Try it:
Going down the listing below, print exactly each line from the one with "volume: 29.7 Å³/atom" up to and including the one with "crystal; space group;", and skip the rest.

Listed records:

DFT-r2SCAN gives Ti2NiF9 (space group P-3m1) (remark: doubtful; without LO-TO splitting) a highest zone-center phonon frequency of 703 cm⁻¹.

r2SCAN+rVV10 gives MnFe2Pt2Co5 (space group P4mm) a density of states within about 0.2 eV of the Fermi level of 0.579 states/eV per atom, a spin polarisation near the Fermi level of -37.99 % and a largest spin moment on one atom of 3.161 μB.

EAM (force field) predicts that NiAl2 (space group C2/m) (-0.75% biaxial strain in the (100) plane) has a volume of 13.2 Å³ per atom.

HISS predicts that Sb2AsTe (space group C2/m) (+4.5% shear deformation between [010] and [100]) has a density of states within about 0.4 eV of the Fermi level of 0.470 states/eV per atom, an energy relative to the unstrained cell of 4.030 meV/atom and a shear stress of 0.976 GPa.

TASK gives SrBiFeNbO6 (space group R3) a mean electron effective mass of 1.63 electron masses.

DFT-PBEsol predicts that Os9O10 (space group P-1) has a density of states within about 0.4 eV of the Fermi level of 0.606 states/eV per atom, a shear modulus (Hill average) of 71.85 GPa, a Young's modulus (Hill average) of 195.7 GPa, a Poisson's ratio (Hill average) of 0.362, a longitudinal speed of sound in a polycrystal of 4.800 km/s and a transverse speed of sound in a polycrystal of 2.232 km/s.

DFT-r2SCAN predicts that TaCoNi2Al4 (space group P4/mmm) has a volume of 13.1 Å³ per atom.

DFT-r2SCAN predicts that MgCdHg4S2Se4 (space group P1) has a calculated smallest direct gap of 0.325 eV.

DFT-HSE06 predicts that tetragonal CaTiO3 (space group I4/mcm) (remark: doubtful) has a mean electron effective mass of 0.77 electron masses.

SOGGA11 predicts that Cu6Hf2TiAs6 (space group P-31m) has a density of states within about 0.4 eV of the Fermi level of 0.301 states/eV per atom.

MACE-MPA-0 (machine-learned potential) predicts that Au2Cu3NiGa2 (space group Amm2) has a bulk modulus of 124 GPa.

r2SCAN+rVV10 predicts that MgCd2SnO4 (space group Imm2) has a formation energy of -1.44 eV per atom.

Calculated properties

Crystal; Case; Method; Remark; Energy of the molecule beside the bond before it reacts (relative to the free gas and the empty glass) [eV]
Si₃₂C₁₆O₄₈H₃₂ model of organosilicate glass (SiCOH) in which one bridge in four is CH₂; reaction Si-C + HCl → Si-Cl + H-C of one molecule with one Si-C bond, one bond selected for low E_product, r = 1.9 Å, θ(Si–C–X) = 108°/109°/117°, nearest neighbors of attacked Si: 1 O and 3 C, of leaving C: 2 H and 2 Si; r2SCAN+rVV10; "not checked against measurements; the glass is a bond-switching model"; -0.24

DFT results

Mg2Y2Rh4SnSi3 (C2/m), P-1 order with 46% unlike pairs
functional: PBEsol
density of states within about 0.4 eV of the Fermi level: 0.457 states/eV per atom
energy relative to the Cm order: -7.307 meV/atom

Fr5BrClI3 (P1), P1 order with 40% unlike pairs
functional: PBEsol
formation energy: -1.70 eV/atom

ordered ScSe0.2S0.8 (Immm, orthorhombic), uniaxial [100] strain of -1.5%
functional: HSE06
volume: 17.9 Å³/atom

Bi2Sn3Sb6 (R3m, rhombohedral), P = 2 GPa
functional: r2SCAN
volume: 29.7 Å³/atom

Cr2ZrTiN4 (C2/m), spins parallel
functional: r2SCAN
net magnetic moment: 0.51 μB/atom

Hf6MoCu (Pmmm, orthorhombic)
functional: BEEF-vdW
density of states within about 0.2 eV of the Fermi level: 1.084 states/eV per atom

Sr2GaTaO6 (I4/m, tetragonal)
functional: r2SCAN
formation energy: -3.08 eV/atom

Pb3Si2O7 (R-3c)
functional: SevenNet-0 (machine-learned potential)
volume: 17.2 Å³/atom
measured: volume = 15.90 Å³/atom (diffraction)

wurtzite ZnTe (P63mc), -0.8% biaxial strain in the (10-10) plane
functional: N12
volume: 27.9 Å³/atom
measured: unstrained ZnTe (P63mc): volume = 27.59 Å³/atom (diffraction)

VFeCoNi (Pmmm)
functional: PBEsol
remark: doubtful
net magnetic moment: 0.44 μB/atom

ordered PtS1.5Te0.5 (P3m1, trigonal)
functional: r2SCAN+rVV10
volume: 20.3 Å³/atom

TaTiMn4B2 (Amm2, orthorhombic), +2.4% strain along the [100] axis, no transverse cell relaxation
functional: r2SCAN
remark: doubtful
density of states within about 0.2 eV of the Fermi level: 0.591 states/eV per atom
spin polarisation near the Fermi level: -6.80 %
largest spin moment on one atom: 2.672 μB
energy relative to the unstrained cell: 6.488 meV/atom
uniaxial stress, positive in tension: 7.409 GPa

K5HBr4 (R-3m, rhombohedral)
functional: PBEsol
hole mass (harmonic mean over directions): 5.507 m_e

NbAg8 (I4/mmm)
functional: PBEsol
volume: 16.8 Å³/atom

Cs2HfCl4Br2 (C2/m)
functional: PET-OMat-S (machine-learned potential)
formation energy: -2.08 eV/atom

TiVMo2O6 (R3, rhombohedral), uniaxial [0001] strain of +1%
functional: r2SCAN
lattice constant a: 4.876 Å
lattice constant c: 15.30 Å
density: 6.115 g/cm³
mean distance to the nearest neighbour: 2.004 Å
shortest distance from Ti to its first shell of neighbours: 1.968 Å
longest distance from Ti to its first shell of neighbours: 2.109 Å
Computed values

crystal; space group; system; method; remark; result
amorphous Si₃N₄ film surface with NH₂ and NH site densities of 4.3 and 4.3 nm⁻², respectively; -; reaction N-H* + Ru(EtCp)(dmpd) → N-Ru(dmpd)* + EtCpH (Ru(EtCp)(dmpd) = (2,4-dimethylpentadienyl)(ethylcyclopentadienyl)ruthenium), 1.16 nm² periodic slab, gas held at 10 Pa; transition-state theory on r²SCAN+rVV10; "this method missed its lab check on sticking probabilities; crowded by its periodic images; its edge-sharing tetrahedra may be unusually reactive; one patch of a glass that a learned potential made; the slab has a lower form; with estimated vibrations"; "log10 of the site-normalised net rate (s⁻¹) at 150 °C, parallel reactions not considered -17.9; log10 of the site-normalised net rate (s⁻¹) at 250 °C, parallel reactions not considered -14.4; log10 of the site-normalised net rate (s⁻¹) at 350 °C, parallel reactions not considered -12.1; log10 of the site-normalised net rate (s⁻¹) at 450 °C, parallel reactions not considered -10.5"
gas-phase dissociation LaCl2(OiPr) → LaCl(OiPr) + Cl; -; -; B2GP-PLYP-D3(BJ)//ωB97X-D3(BJ); not checked against measurements; D_0 5.23 eV
Si(100)-(2×1):Cl with one Cl on each dimer atom; -; "etch step (*Ge)(*Si)SiCl2 + Cl2(g) → (*Si)SiCl3 + *GeCl (Cl2 breaking the Si-Ge back bond; once the site has reacted with 1 Cl2; Ge in place of one of the site's Si neighbours), surface area of 1.18 nm² per cell"; HSE06-D3(BJ)//r²SCAN+rVV10; "not checked against measurements; includes the strain of a crowded layer"; "E_ads of the reactant prior to reaction (more negative = stronger binding) -0.19 eV; ΔE from the separated reactants to the product -2.34 eV"
clean InAs (110) facet; -; reaction Si (adatom) + In (top layer) → Si (top layer) + In (adatom) (an adatom's exchange into the top layer), A = 1.57 nm² per surface cell; HSE06-D3(BJ)//r²SCAN+rVV10; not checked against measurements; "ΔE‡ 0.47 eV; energy barrier of the reverse step 1.61 eV"
alpha-alumina; -; vacancy–silicon defect pair (v_Al–Si_Al), charge -1, spin 1/2, about C1 symmetry, nucleus: Al with 6 O at 1.91 to 1.93 Å, part of the defect, 3.75 Å from the atom with the most spin; r²SCAN on HSE06 geometries; the isotropic part lacks core polarization; "isotropic component of the aluminum-27 hyperfine interaction -0.58 MHz; ²⁷Al anisotropic hyperfine constant b (A∥ = a + 2b) 0.32 MHz"
a-Si₂N₂O surface with 1.7 NH₂ nm⁻², 3.4 OH nm⁻² and 3.4 NH nm⁻²; -; reaction O-H* + B2H6 → O-BH2* + BH3* + H2 (with further changes of bonds), 1.18 nm² periodic slab, gas held at 10 Pa; transition-state theory on HSE06-D3(BJ)//r²SCAN+rVV10; "r2SCAN+rVV10 missed its lab check on sticking probabilities; a lower path may exist; its edge-sharing tetrahedra may be unusually reactive; one patch of a glass that a learned potential made; other bonds change too; the slab has a lower form"; "log10 of the site-normalised net rate (s⁻¹) at 150 °C, parallel reactions not considered -4.8; log10 of the site-normalised net rate (s⁻¹) at 250 °C, parallel reactions not considered -3.7; log10 of the site-normalised net rate (s⁻¹) at 350 °C, parallel reactions not considered -2.9; log10 of the site-normalised net rate (s⁻¹) at 450 °C, parallel reactions not considered -2.3"
melt-quenched amorphous InGaZnO₄ (quench rate 3 K/ps); -; O atom (bonded to 3 In at 2.05 to 2.34 Å), sample 4, generated by quenching, no defect introduced; r2SCAN; "such values missed their lab check; a learned potential made the glass"; "¹⁷O quadrupole coupling C_Q (eQV_zz/h) 3.52 MHz; quadrupolar asymmetry 0.48"
clean CoSi₂(111) surface with Si–Co–Si trilayer termination; -; "O atom (in C2CoNO3; bonded to N) of reacted Co(CO)3(NO) (split into C2CoNO3 (on Co and Si) and CO (on Co)), surface coverage 0.91 nm⁻²"; r²SCAN+rVV10; other products may be lower; "O-N bond distance 1.15 Å; z coordinate relative to the highest non-hydrogen atom of the slab without adsorbate 3.3 Å"
HF₂⁻ attack on SiH(SiH₃)₂-H (a cluster representing silicon) with Si–H cleavage in water; -; extra explicit waters: 4, etchant: 1 M, mechanism: associative; PBE0-D3(BJ)/SMD//B3LYP-D4; "this method missed its lab check; the change with temperature is unreliable"; decadic logarithm of the Eyring–Polanyi rate per bond in s⁻¹ at 80 °C with etchant at 1 mol dm⁻³ 0.0
4H-silicon carbide; -; vacancy–phosphorus defect pair (v_Si–P_Si), 4H polytype, charge 0, spin 3/2, on the hexagonal site of Si and the quasi-cubic site of Si, about Cs symmetry, nucleus: Si with 4 C at 1.83 to 1.91 Å, 1.83 Å from the atom with the most spin; HSE06; the isotropic part lacks core polarization; "²⁹Si isotropic hyperfine coupling constant 10.1 MHz; ²⁹Si anisotropic HFCC A_aniso (A∥ = A_iso + 2A_aniso) -0.20 MHz"
CH2C(OH)CHCO adsorbed on Ru(0001); -; -; RPBE//rev-vdW-DF2; the same calculation in rev-vdW-DF2 missed its lab check; "ΔE_ads (negative for stable adsorption) -1.74 eV; formation energy E_f with respect to gaseous CH₄, H₂O and H₂ 5.77 eV"
pristine Mo(110); -; chlorotrimethylsilane adsorbed, A = 1.12 nm² per cell; optB88-vdW//r²SCAN+rVV10; not checked against measurements; molecular E_ads, negative for exothermic adsorption -0.76 eV
Ni solute at the Σ5(210)[001] STGB in fcc Ag; -; area per solute atom of 0.75 nm²; r2SCAN; not checked against measurements; energy change on moving the solute from a substitutional site in bulk Ag to its most stable site on either fracture surface -0.09 eV
pair of neutral F and Ca atoms in vacuum; -; F → Ca (at rest), vs. E_lab, classical scattering on the repulsive part of V(r), lowest state found; scalar-relativistic r²SCAN; not checked against measurements; "nuclear stopping cross section at 147 eV 142 eV Å²; nuclear stopping cross section at 442 eV 247 eV Å²; nuclear stopping cross section at 1474 eV 390 eV Å²; nuclear stopping cross section at 4422 eV 470 eV Å²"
cubic zirconium trialuminide; Pm3̄m; aluminum self-interstitial, most favourable hollow-site position identified, excluding dumbbell configurations; RPBE + dilute-defect thermodynamics; not checked against measurements; "Arrhenius formation energy at 300 °C at exact stoichiometry 3.31 eV; apparent defect formation energy at 300 °C, 0.2 at.% excess Al 3.12 eV; apparent defect formation energy at 300 °C, 0.2 at.% excess Zr 3.50 eV"
amorphous SiO₂ surface with 1.4 free OH/nm²; -; "etch step (*O)2SiF2 + H2O(g) → (*O)SiF2(OH) + *OH (H2O breaking the Si-O back bond; once the site has reacted with 1 HF), cleavage of the 1.60 Å bond of the Si initially coordinated by F at 1.58 and 1.58 Å and O at 1.59 and 1.60 Å, cell area 1.45 nm²"; RPBE//r²SCAN+rVV10; "not checked against measurements; one patch of a glass that a learned potential made; one site of one small amorphous model; the surface is metastable, as it has a lower form"; "E_ads = E(surface + reactant) − E(surface) − E(reactant) 0.15 eV; reaction energy ΔEr (product relative to isolated reactants) 0.27 eV; relative energy of the product at the best site found (separated reactants as zero) -0.50 eV"
pseudomorphic Cu on Ta(110); -; 1 monolayer; r²SCAN+rVV10; -; "workfunction 3.74 eV; closest film–substrate contact to Ta, first film layer 2.57 Å; Bader atomic charge averaged over the first layer -0.35 e; magnitude of the Hirshfeld spin population N↑ − N↓ per atom in the top layer 0.00 μ_B; surface-layer d-band centre with respect to the Fermi level -2.87 eV"
unsupported 8-cation-layer HfO₂ (112) slab cleaved from the tetragonal P42/nmc phase; -; indices based on a 3.6 × 3.6 × 5.2 Å unit cell, +1.5% in-plane biaxial strain, no adsorbates; r²SCAN+rVV10; not checked against measurements; "normal stress along the film's 5.12 Å in-plane cell edge for bulk material under identical strain (compression negative) 7.11 GPa; transverse in-plane stress in an equally strained bulk crystal (⊥ to the cell's 5.12 Å side, tension taken as positive) 1.35 GPa; absolute value of the bulk shear stress τxy at the film's strain (x along the 5.12 Å lattice vector, z along the film normal) 0.05 GPa"
KTaO₃ with the perovskite structure; -; coherently strained (001) film, biaxial ε∥ = -2%, P4mm symmetry, referred to pseudocubic axes with b ≥ a; PBEsol on r²SCAN+rVV10 geometries; not checked against measurements; "average Born effective charge of O along the a axis -3.24 e; average Born effective charge of O along the b axis -3.24 e; avg. O Born effective charge (BEC, cc component) -2.85 e"
Mo-site-doped 2H-MoS₂ (P63/mmc) with an atomic ratio Nb/(Mo + Nb) of 4.17% (7.7×10²⁰ cm⁻³); -; layered bulk crystal, periodic neutral dopants, pristine r2SCAN+rVV10 cell, no SOC; LAK on r²SCAN+rVV10 geometries; the same calculation in HSE06 missed its lab check; "theoretical band gap change of the undoped host at the same hole concentration in a jellium background 0.005 eV; optical mass of the pristine host at the same hole density with compensating jellium 0.855 m_e; unscreened plasmon energy of the undoped host at matched hole density in a homogeneous neutralizing background 1.11 eV"
amorphous oxide with a metal composition of In:Ga:Zn = 1:1:4; -; "H atom (neighbours In at 1.80 Å (which has 4 O), In at 2.05 Å (5 O); nearest O at 2.53 and 2.84 Å) at interstitial H (charge -1; as H on metal; nearest metals In at 1.8 Å, In at 2.0 Å, Zn at 3.0 Å, Zn at 3.0 Å and Zn at 3.2 Å)"; HSE06 on r²SCAN geometries; "such values missed their lab check, which had only other elements; a learned potential made the glass; usually not the lowest form at this charge; includes a lasting rearrangement of the glass"; "C_Q (e²qQ/h) of ²H 0.073 MHz; quadrupolar asymmetry 0.06"
tetragonal Hf₂Ni₂Sn intermetallic; P4/mbm; crystal structure from r2SCAN; r²SCAN + Boltzmann transport with a constant mean free path; "this method missed its lab check; so anisotropic that a polycrystal's value can lie far from the mean"; "nH(295 K) from the magnitude of the mean Hall coefficient 1.66 ×10²² cm⁻³; Hall mobility μH at 295 K per nanometer of mean free path 2.21 cm² V⁻¹ s⁻¹"
beta-gallium oxide; -; sulfur substituting for oxygen, threefold-coordinated O site (two octahedral Ga neighbors), neutral charge state, directionally averaged; HSE06 (partly with r²SCAN force constants) + T-matrix and Boltzmann transport; the same calculation in r2SCAN missed its lab check; "phononic thermal conductivity at 300 K with 1 × 10¹⁷ defects per cubic centimeter 16.2 W/m-K; lattice thermal conductivity κL (300 K, 1e18 defects/cm³) 16.2 W/m-K; κL at 300 K with 1 × 10¹⁹ defects/cm³ 16.1 W/m-K; κ_latt(300 K) at a defect concentration of 1×10²⁰ cm⁻³ 15.2 W/m-K; kL (300 K, defect conc. 1e21 cm⁻³) 11.1 W/m-K"
ZrSi2; Cmcm; (111) surface, outer planes as cut: Si/Si2/Si/Zr at depths of 0.0/0.8/1.6/1.7 Å, axes: 3.7 × 14.8 × 3.7 Å; rev-vdW-DF2; not checked against measurements; "surface energy σ (at mid-range chemical potentials) 2.1 J/m^2; surface energy σ (Si-poor limit) 2.1 J/m^2; surface energy σ (Si-rich limit) 2.1 J/m^2"
surface reaction Al(Me-amd)I(ads) → Al(Me-amd)(ads) + I(ads) on RhAl(110) with mixed Al/Rh termination; -; Me-amd: N,N'-dimethylacetamidinate; optB88-vdW//rev-vdW-DF2; "the same calculation in rev-vdW-DF2 missed its lab check; a pose with a barely broken bond is lower"; activation energy (Ea) relative to the adsorbed reactant state 0.03 eV
wurtzite gallium nitride; P6₃mc; titanium substituting for gallium, charge 0, spin 1/2, about Cs symmetry, nucleus: N with 3 Ga at 1.94 Å and 1 Ti at 2.04 Å, 2.04 Å from the atom with the most spin; r²SCAN on HSE06 geometries; -; "quadrupolar coupling constant CQ for nitrogen-14 -1.47 MHz; net spin within the atom's Voronoi cell 0.018 electrons"
amorphous oxide with a metal composition of In:Ga:Zn = 1:2:1; -; "O atom (bonded to 2 In and 1 Ga; 3.82 Å from the defect) at an O vacancy holding one H (charge -1; as H on metal; the missing O was bonded to 1 In and 2 Ga; nearest metals Ga at 1.9 Å, In at 2.5 Å, Ga at 2.7 Å, In at 3.0 Å and In at 3.6 Å)"; LAK on r²SCAN geometries; "such values missed their lab check; a learned potential made the glass; metals trap two of the electrons, and in HSE06 such forms are almost never as stable as charge +1; includes a lasting rearrangement of the glass"; ¹⁷O quadrupole coupling C_Q (eQV_zz/h) 4.90 MHz
amorphous oxide with a metal composition of In:Ga:Zn = 4:2:3; -; "O atom (bonded to 2 In and 2 Ga; 3.80 Å from the defect) at an O vacancy (charge +2; the missing O was bonded to 4 In; nearest metals In at 2.3 Å, In at 2.3 Å, In at 2.6 Å, In at 2.6 Å and In at 3.3 Å)"; HSE06 on r²SCAN geometries; "such values missed their lab check; a learned potential made the glass"; ¹⁷O quadrupole coupling C_Q (eQV_zz/h) -2.29 MHz
O at the Cu(111)/Al-terminated wurtzite AlN(0001) coincidence interface; -; Cu-site substitutional solute 0.5 Å off the interface plane, 1 solute per 0.72 nm², 13:9 surface-cell ratio, 13.9° in-plane rotation, AlN under -2.2% and -2.2% strain; r2SCAN; "not checked against measurements; an idealized interface, with no sites tried inside the AlN"; energy change on moving the solute from an interstitial site in bulk Cu to the segregation site -2.01 eV
a-SiC:H (42 at.% H, Si₄₀C₄₄H₆₀); -; reaction Si-Si + HF → Si-F + H-Si of one molecule with one Si-Si bond, single representative site, bond length 2.4 Å, nearest neighbors 1 H, 1 C and 2 Si for the attacked Si and 3 C and 1 Si for the leaving Si, whose other bonds lie at 89°, 111° and 119° to the breaking bond; PBE0-D3(BJ) on r²SCAN+rVV10 geometries; the glass is a bond-switching model; "theoretical supercell bandgap at the Γ point prior to insertion of the molecule 4.57 eV; theoretical band gap Eg of the simulation cell (Γ point, pre-reactive complex) 4.57 eV; theoretical cell bandgap at the Γ point after the reaction 4.58 eV"
gaseous NHF2; -; name: difluoroamine; ωB97M-V//ωB97X-D3(BJ); -; cation energy change on optimisation from the neutral molecule's geometry -1.09 eV
rs-AlN with 6.25 cation% B; -; unstressed, disorder represented by a single Al₄₅B₃N₄₈ quasirandom cell; PBEsol; not checked against measurements; cell parameter a 4.048 Å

Answer below:
volume: 29.7 Å³/atom

Cr2ZrTiN4 (C2/m), spins parallel
functional: r2SCAN
net magnetic moment: 0.51 μB/atom

Hf6MoCu (Pmmm, orthorhombic)
functional: BEEF-vdW
density of states within about 0.2 eV of the Fermi level: 1.084 states/eV per atom

Sr2GaTaO6 (I4/m, tetragonal)
functional: r2SCAN
formation energy: -3.08 eV/atom

Pb3Si2O7 (R-3c)
functional: SevenNet-0 (machine-learned potential)
volume: 17.2 Å³/atom
measured: volume = 15.90 Å³/atom (diffraction)

wurtzite ZnTe (P63mc), -0.8% biaxial strain in the (10-10) plane
functional: N12
volume: 27.9 Å³/atom
measured: unstrained ZnTe (P63mc): volume = 27.59 Å³/atom (diffraction)

VFeCoNi (Pmmm)
functional: PBEsol
remark: doubtful
net magnetic moment: 0.44 μB/atom

ordered PtS1.5Te0.5 (P3m1, trigonal)
functional: r2SCAN+rVV10
volume: 20.3 Å³/atom

TaTiMn4B2 (Amm2, orthorhombic), +2.4% strain along the [100] axis, no transverse cell relaxation
functional: r2SCAN
remark: doubtful
density of states within about 0.2 eV of the Fermi level: 0.591 states/eV per atom
spin polarisation near the Fermi level: -6.80 %
largest spin moment on one atom: 2.672 μB
energy relative to the unstrained cell: 6.488 meV/atom
uniaxial stress, positive in tension: 7.409 GPa

K5HBr4 (R-3m, rhombohedral)
functional: PBEsol
hole mass (harmonic mean over directions): 5.507 m_e

NbAg8 (I4/mmm)
functional: PBEsol
volume: 16.8 Å³/atom

Cs2HfCl4Br2 (C2/m)
functional: PET-OMat-S (machine-learned potential)
formation energy: -2.08 eV/atom

TiVMo2O6 (R3, rhombohedral), uniaxial [0001] strain of +1%
functional: r2SCAN
lattice constant a: 4.876 Å
lattice constant c: 15.30 Å
density: 6.115 g/cm³
mean distance to the nearest neighbour: 2.004 Å
shortest distance from Ti to its first shell of neighbours: 1.968 Å
longest distance from Ti to its first shell of neighbours: 2.109 Å
Computed values

crystal; space group; system; method; remark; result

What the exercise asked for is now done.